These solutions are needed because the data is not available via a normal
filesystem backup. Renames are dealt with by requiring userspace to freeze
and/or safely take a snapshot of the filesystem as with any backup.

> This can be avoided by ensuring every checkpointed application is
> specially "c/r aware", but that makes the feature a lot less
> attractive, as well as uncomfortably unsafe to use on arbitrary

We avoided using that solution for the very flaws you point out.
In fact, so far we've managed to avoid requiring cooperation with
the tasks being checkpointed.

> processes.  Ideally, c/r would fail on some types of process
> (e.g. using sockets), but at least fail in a safe way that does not
> lead to quiet data corruption.

We've done our best to try and reach that ideal. You're welcome to have a
look at the code to see if you can find any ways in which we haven't.
Here's the code that refuses to checkpoint unsupported files. I think
it's pretty easy to read:

int checkpoint_file(struct ckpt_ctx *ctx, void *ptr)
{
        struct file *file = (struct file *) ptr;
        int ret;

        if (!file->f_op || !file->f_op->checkpoint) {
                ckpt_err(ctx, -EBADF, "%(T)%(P)%(V)f_op lacks checkpoint\n",
                               file, file->f_op);
                return -EBADF;
        }

        if (is_dnotify_attached(file)) {
                ckpt_err(ctx, -EBADF, "%(T)%(P)dnotify unsupported\n", file);
                return -EBADF;
        }

        ret = file->f_op->checkpoint(ctx, file);
        if (ret < 0)
                ckpt_err(ctx, ret, "%(T)%(P)file checkpoint failed\n", file);
        return ret;
}

(As Serge noted, we don't support inotify. inotify and fanotify require
an fd to register the fsnotify marks and the struct file associated with
that fd lacks the f_ops->checkpoint operation, hence that will cause
checkpoint to fail too and, again, there will be no silent corruption)

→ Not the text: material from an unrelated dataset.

DFT results

Sc2NiPt (P4/mmm) by r2SCAN → Im ε_inter at ħω = 0.5 eV 20, Im ε_inter at ħω = 0.75 eV 14, Im ε_inter at ħω = 1 eV 15, Im ε_inter at ħω = 1.25 eV 7.9, Im ε_inter at ħω = 1.5 eV 7.5, Im ε_inter at ħω = 2 eV 6.7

Negative return values cause sys_checkpoint() to stop checkpointing and
return the given errno. The f_op->checkpoint is often a generic operation
which ensures that the file is not unlinked before it saves things like
the position of the file (checkpoint_file_common()) and the path to the file
(checkpoint_fname()):

int generic_file_checkpoint(struct ckpt_ctx *ctx, struct file *file)
{
        struct ckpt_hdr_file_generic *h;
        int ret;

        /*
         * FIXME: when we'll add support for unlinked files/dirs, we'll
         * need to distinguish between unlinked filed and unlinked dirs.
         */
        if (d_unlinked(file->f_dentry)) {
                ckpt_err(ctx, -EBADF, "%(T)%(P)Unlinked files unsupported\n",
                         file);
                return -EBADF;
        }

        h = ckpt_hdr_get_type(ctx, sizeof(*h), CKPT_HDR_FILE);
        if (!h)
                return -ENOMEM;

        h->common.f_type = CKPT_FILE_GENERIC;

        ret = checkpoint_file_common(ctx, file, &h->common);
        if (ret < 0)
                goto out;
        ret = ckpt_write_obj(ctx, &h->common.h);
        if (ret < 0)
                goto out;
        ret = checkpoint_fname(ctx, &file->f_path, &ctx->root_fs_path);
 out:
        ckpt_hdr_put(ctx, h);
        return ret;
}
EXPORT_SYMBOL(generic_file_checkpoint);

I wrote a simple script to look for missing operations in things like
file_operations. It can output counts in directories/files or show the
spot in the files where the struct is defined and a little context.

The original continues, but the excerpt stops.